Born George Blackburn in 1947, the avid Zep' fan and longtime Chicago resident saw the British hard rock band perform about 20 times during its heyday in the late 1960s and early 1970s, according to Noisecreep.
Mindy Baker of Seattle, one of Zeppelin's two daughters, told the Chicago Tribune that he had his name legally changed last fall following his third divorce.
"My mom says that he talked about it for probably five years before the divorce," she said.
Zeppelin also did some redecorating following the divorce, covering his living room in classic rock LP records.

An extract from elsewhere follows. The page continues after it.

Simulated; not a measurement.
{"material": "amorphous Al₅₄Si₄₆ oxynitride with 14% N", "family": "silicate glasses and oxynitrides", "design": {"base": "Si", "second": "Al", "second_percent": 54, "third": null, "third_percent": 0, "fourth": null, "fourth_percent": 0, "nitrogen": 14}, "nominal_atomic_percent": {"Al": 20.64, "N": 8.65, "O": 53.14, "Si": 17.58}, "method": "One cell of this glass, which learned potentials quenched from the melt and DFT then relaxed. One cell's values scatter about the glass's. Springs kept the hot anions from pairing. So fast a quench leaves more disorder than a real glass has, and the composition may really crystallise or unmix. VASP then calculated the cells in r²SCAN+rVV10 at one k-point, without spin. A cell counts as relaxed if no force is over 0.15 eV/Å. A learned potential proposes how the ions follow a strain or a field, and directions in which it slides are pinned. That can leave one cell's modulus a fifth too high. The moduli are Voigt's averages, an upper bound. Neighbours are counted within 1.32 times the cation's usual distance to its three nearest anions, and their means are over the cations. The mean bond length averages each kind of bond's median. The formation energy is from the elements' crystals and molecules, whose runs had their own cutoff and k-meshes, with no correction. The electrons' responses are plain r²SCAN's. The spectrum is of independent electrons on a finer mesh, with the empty bands raised by HSE06's shift. Tauc's line is fitted where α is 30,000 to 200,000 per cm, and no gap is given where it ends well below the cells' lowest transitions. The index is at 633 nm, from ε∞ in a finite field, with that spectrum's dispersion.", "check_against_measurements": {"summary": "Against measurements on dense films and bulk glasses of oxides and oxynitrides, this method's mean error, and its root-mean-square error in a change, were: density 1% low and 5% (45 cases); Young's modulus 18% low and 21% (29 cases); index 1% high and 3% (34 cases); dielectric constant κ 3% low and 37% (76 cases); Tauc gap 13% low and 23% (31 cases, and 1 with no value). Over amorphous materials of all sorts, they were 1% high and 2% for 50 bond lengths, and 1% high and 13% for 53 coordination numbers. No formation energy or thermal conductivity was compared.", "properties": {"density": {"bar": "met", "least_change_taken_as_resolved": "12%"}, "Young's modulus": {"bar": "missed, with an error in a change of 21% (23% among films), against a bar of 11% and 64% for predicting no change", "least_change_taken_as_resolved": "26%"}, "refractive index": {"bar": "missed, with an error in a change of 4.1% among films, against a bar of 3.5% and 19% for predicting no change", "least_change_taken_as_resolved": "7%"}, "dielectric constant κ": {"bar": "missed, with an error in a change of 37% (45% among films), against a bar of 15% and 90% for predicting no change", "least_change_taken_as_resolved": "57%"}, "Tauc gap": {"bar": "missed, with an error in a change of 23%, against a bar of 9% and 39% for predicting no change", "least_change_taken_as_resolved": "26%"}, "mean bond length": {"bar": "missed, with an error in a change of 2.7% among films, against a bar of 2% and 22% for predicting no change", "least_change_taken_as_resolved": "4%"}, "mean coordination number": {"bar": "missed, with an error in a change of 13% (15% among films), against a bar of 10% and 69% for predicting no change", "least_change_taken_as_resolved": "17%"}}}, "atoms_in_the_cell": {"Al": 21, "N": 9, "O": 54, "Si": 18}, "density_g_per_cm3": 2.928, "youngs_modulus_gpa": 116.653, "mean_coordination": 4.231, "mean_bond_length_angstrom": 1.747, "formation_energy_ev_per_atom": -2.761, "static_dielectric_constant": 7.839, "refractive_index": 1.683, "tauc_gap_ev": 5.658, "bulk_modulus_gpa": 90.107, "shear_modulus_gpa": 45.418, "electronic_dielectric_constant": 2.786, "hse06_gap_between_levels_at_gamma_ev": 4.516, "failures": [], "structure_from_the_learned_potential": {"cubic_cell_side_angstrom": 10.537, "positions_angstrom": {"Al": [[6.473, 7.022, 9.249], [6.496, 9.835, 2.703], [0.345, 6.029, 3.987], [3.948, 3.404, 0.103], [3.446, 6.297, 10.124], [6.404, 4.894, 1.37], [8.508, 0.475, 0.592], [9.83, 9.884, 3.189], [5.834, 9.648, 0.097], [8.69, 3.05, 7.547], [5.971, 9.482, 7.731], [8.856, 5.27, 9.141], [6.82, 1.483, 4.44], [2.302, 3.916, 5.475], [0.351, 10.475, 8.86], [9.11, 5.964, 1.844], [4.021, 7.172, 7.613], [4.992, 5.57, 4.422], [1.813, 0.649, 4.623], [10.327, 8.624, 0.45], [3.435, 10.338, 6.846]], "N": [[2.757, 0.033, 3.185], [6.73, 5.666, 5.022], [9.702, 9.145, 5.085], [2.935, 3.966, 1.611], [5.736, 3.337, 0.642], [0.526, 9.246, 2.046], [4.11, 1.682, 10.114], [5.711, 0.047, 4.106], [9.358, 2.005, 1.023]], "O": [[6.468, 6.735, 7.522], [7.396, 5.765, 10.028], [8.324, 4.365, 1.608], [2.422, 0.11, 8.339], [4.168, 5.618, 6.755], [3.472, 0.909, 5.423], [1.222, 7.383, 4.524], [9.73, 3.254, 3.493], [2.45, 6.869, 8.47], [8.2, 0.778, 5.232], [4.384, 8.779, 7.013], [5.851, 8.531, 1.603], [4.737, 7.023, 9.209], [0.674, 4.692, 5.109], [4.705, 6.241, 1.014], [9.743, 2.752, 6.187], [7.418, 2.215, 2.959], [2.601, 3.62, 7.11], [6.016, 2.498, 5.586], [9.453, 7.176, 0.726], [5.208, 0.572, 7.41], [7.401, 8.203, 4.169], [0.478, 5.402, 2.352], [3.22, 8.343, 1.704], [0.487, 1.603, 9.411], [5.503, 0.381, 1.484], [4.665, 7.088, 3.601], [6.935, 0.725, 10.278], [8.174, 4.791, 7.421], [3.625, 4.622, 9.354], [10.303, 6.147, 8.819], [0.735, 8.613, 9.409], [3.473, 4.522, 4.333], [2.215, 10.41, 0.426], [7.328, 9.269, 6.669], [0.638, 3.9, 0.282], [6.699, 8.779, 9.303], [1.498, 2.479, 4.811], [4.257, 2.211, 3.299], [10.151, 0.206, 7.227], [9.532, 10.021, 10.146], [0.56, 7.781, 7.001], [5.145, 3.298, 7.825], [7.399, 1.973, 7.767], [1.795, 9.72, 5.778], [9.158, 6.302, 3.663], [8.261, 10.098, 2.221], [8.631, 7.007, 6.163], [0.006, 0.698, 4.339], [7.184, 6.342, 2.271], [5.397, 4.557, 2.944], [9.284, 3.514, 9.192], [1.939, 6.2, 0.415], [4.397, 9.654, 9.679]], "Si": [[3.9, 4.292, 7.745], [5.932, 2.057, 7.126], [1.542, 4.87, 1.208], [10.274, 2.678, 10.291], [0.752, 8.471, 5.594], [8.187, 8.479, 5.622], [8.68, 2.902, 2.28], [0.86, 7.26, 8.489], [9.607, 0.294, 5.731], [3.991, 3.715, 2.89], [7.432, 5.953, 6.53], [7.521, 6.586, 3.829], [3.266, 0.269, 9.789], [4.187, 0.677, 3.871], [2.189, 9.644, 1.897], [4.571, 7.515, 2.051], [5.656, 1.676, 0.406], [10.517, 3.156, 4.858]]}}, "structure_relaxed_by_dft": {"cubic_cell_side_angstrom": 10.536, "positions_angstrom": {"Al": [[6.462, 7.013, 9.247], [6.507, 9.811, 2.723], [0.346, 6.037, 3.989], [3.941, 3.395, 0.1], [3.443, 6.293, 10.12], [6.408, 4.906, 1.35], [8.51, 0.475, 0.597], [9.833, 9.886, 3.192], [5.845, 9.643, 0.099], [8.698, 3.044, 7.544], [5.958, 9.491, 7.742], [8.844, 5.259, 9.135], [6.82, 1.487, 4.44], [2.307, 3.921, 5.473], [0.359, 10.479, 8.861], [9.111, 5.969, 1.843], [4.007, 7.173, 7.61], [4.999, 5.564, 4.412], [1.818, 0.655, 4.623], [10.331, 8.631, 0.451], [3.426, 10.34, 6.843]], "N": [[2.767, 0.041, 3.182], [6.734, 5.66, 5.01], [9.695, 9.149, 5.094], [2.928, 3.953, 1.609], [5.729, 3.339, 0.641], [0.528, 9.243, 2.053], [4.109, 1.674, 10.119], [5.716, 0.048, 4.112], [9.367, 2.006, 1.03]], "O": [[6.463, 6.719, 7.525], [7.379, 5.75, 10.03], [8.327, 4.37, 1.608], [2.415, 0.105, 8.34], [4.148, 5.611, 6.762], [3.473, 0.911, 5.425], [1.224, 7.394, 4.528], [9.732, 3.262, 3.493], [2.438, 6.861, 8.469], [8.201, 0.788, 5.228], [4.372, 8.783, 7.019], [5.857, 8.526, 1.604], [4.727, 7.021, 9.202], [0.679, 4.695, 5.108], [4.715, 6.238, 1.004], [9.754, 2.746, 6.188], [7.413, 2.229, 2.964], [2.601, 3.592, 7.109], [6.021, 2.502, 5.591], [9.452, 7.186, 0.726], [5.2, 0.581, 7.418], [7.397, 8.218, 4.155], [0.479, 5.405, 2.359], [3.227, 8.347, 1.702], [0.5, 1.607, 9.418], [5.51, 0.367, 1.484], [4.668, 7.086, 3.596], [6.941, 0.724, 10.28], [8.179, 4.78, 7.412], [3.61, 4.616, 9.358], [10.291, 6.137, 8.82], [0.734, 8.611, 9.41], [3.481, 4.517, 4.33], [2.213, 10.391, 0.421], [7.309, 9.274, 6.671], [0.628, 3.921, 0.275], [6.701, 8.769, 9.301], [1.505, 2.482, 4.802], [4.28, 2.214, 3.298], [10.15, 0.208, 7.233], [9.541, 10.03, 10.149], [0.552, 7.779, 7.004], [5.153, 3.302, 7.833], [7.407, 1.964, 7.771], [1.789, 9.73, 5.781], [9.161, 6.312, 3.661], [8.266, 10.103, 2.231], [8.619, 7.011, 6.161], [0.012, 0.694, 4.335], [7.19, 6.346, 2.263], [5.399, 4.568, 2.925], [9.281, 3.508, 9.191], [1.945, 6.208, 0.426], [4.411, 9.658, 9.671]], "Si": [[3.893, 4.281, 7.751], [5.937, 2.056, 7.132], [1.543, 4.872, 1.211], [10.275, 2.685, 10.291], [0.744, 8.479, 5.601], [8.177, 8.488, 5.624], [8.68, 2.907, 2.279], [0.847, 7.255, 8.493], [9.607, 0.301, 5.735], [3.999, 3.714, 2.88], [7.427, 5.944, 6.522], [7.52, 6.591, 3.824], [3.265, 0.263, 9.787], [4.195, 0.68, 3.871], [2.186, 9.644, 1.903], [4.572, 7.512, 2.045], [5.654, 1.676, 0.414], [10.521, 3.157, 4.854]]}}, "run_times": ["melt and quench on the learned potential PET-MAD-S 1.6 (with VASP's single points, to correct its pressure), 6 runs (97 to 102 atoms): 3,414 to 7,618 s each on 4 vCPUs (AMD EPYC, Intel Xeon).", "r²SCAN+rVV10 relaxation in VASP, 6 runs (97 to 102 atoms): 201 to 536 s each on 16 vCPUs (AMD EPYC, Intel Xeon).", "r²SCAN response to a field in VASP, 4 runs (97 to 102 atoms): 532 to 1,075 s each on 16 vCPUs (AMD EPYC, Intel Xeon).", "r²SCAN+rVV10 force constants in VASP, 4 runs (97 to 102 atoms): 427 to 621 s each on 16 vCPUs (AMD EPYC, Intel Xeon).", "r²SCAN+rVV10 elastic constants in VASP, 6 runs (97 to 102 atoms): 605 to 947 s each on 16 vCPUs (AMD EPYC, Intel Xeon).", "HSE06 levels in VASP, 4 runs (97 to 102 atoms): 84 to 169 s each on 16 vCPUs (AMD EPYC).", "r²SCAN optical spectrum in VASP, 4 runs (97 to 102 atoms): 330 to 715 s each on 16 vCPUs (AMD EPYC, Intel Xeon)."]}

In a St. Louis Post-Dispatch article about his name change last fall, Zeppelin said that the band "changed his life," and cited a particular 1960s performance of the band in Chicago as a personal turning point.
Zeppelin collapsed in an auto parts store in Bethalto on May 18, according to the Chicago Sun-Times. The owner of the store told the Sun-Times that a Led Zeppelin song was playing at the time of the man's collapse.
Released in 1969, the album "Led Zeppelin II" was the first of the English supergroup's albums to top the charts in the United States. It included the hit songs "Whole Lotta Love" and "Ramble On," and has been called a "blueprint" for the heavy metal bands that would follow it.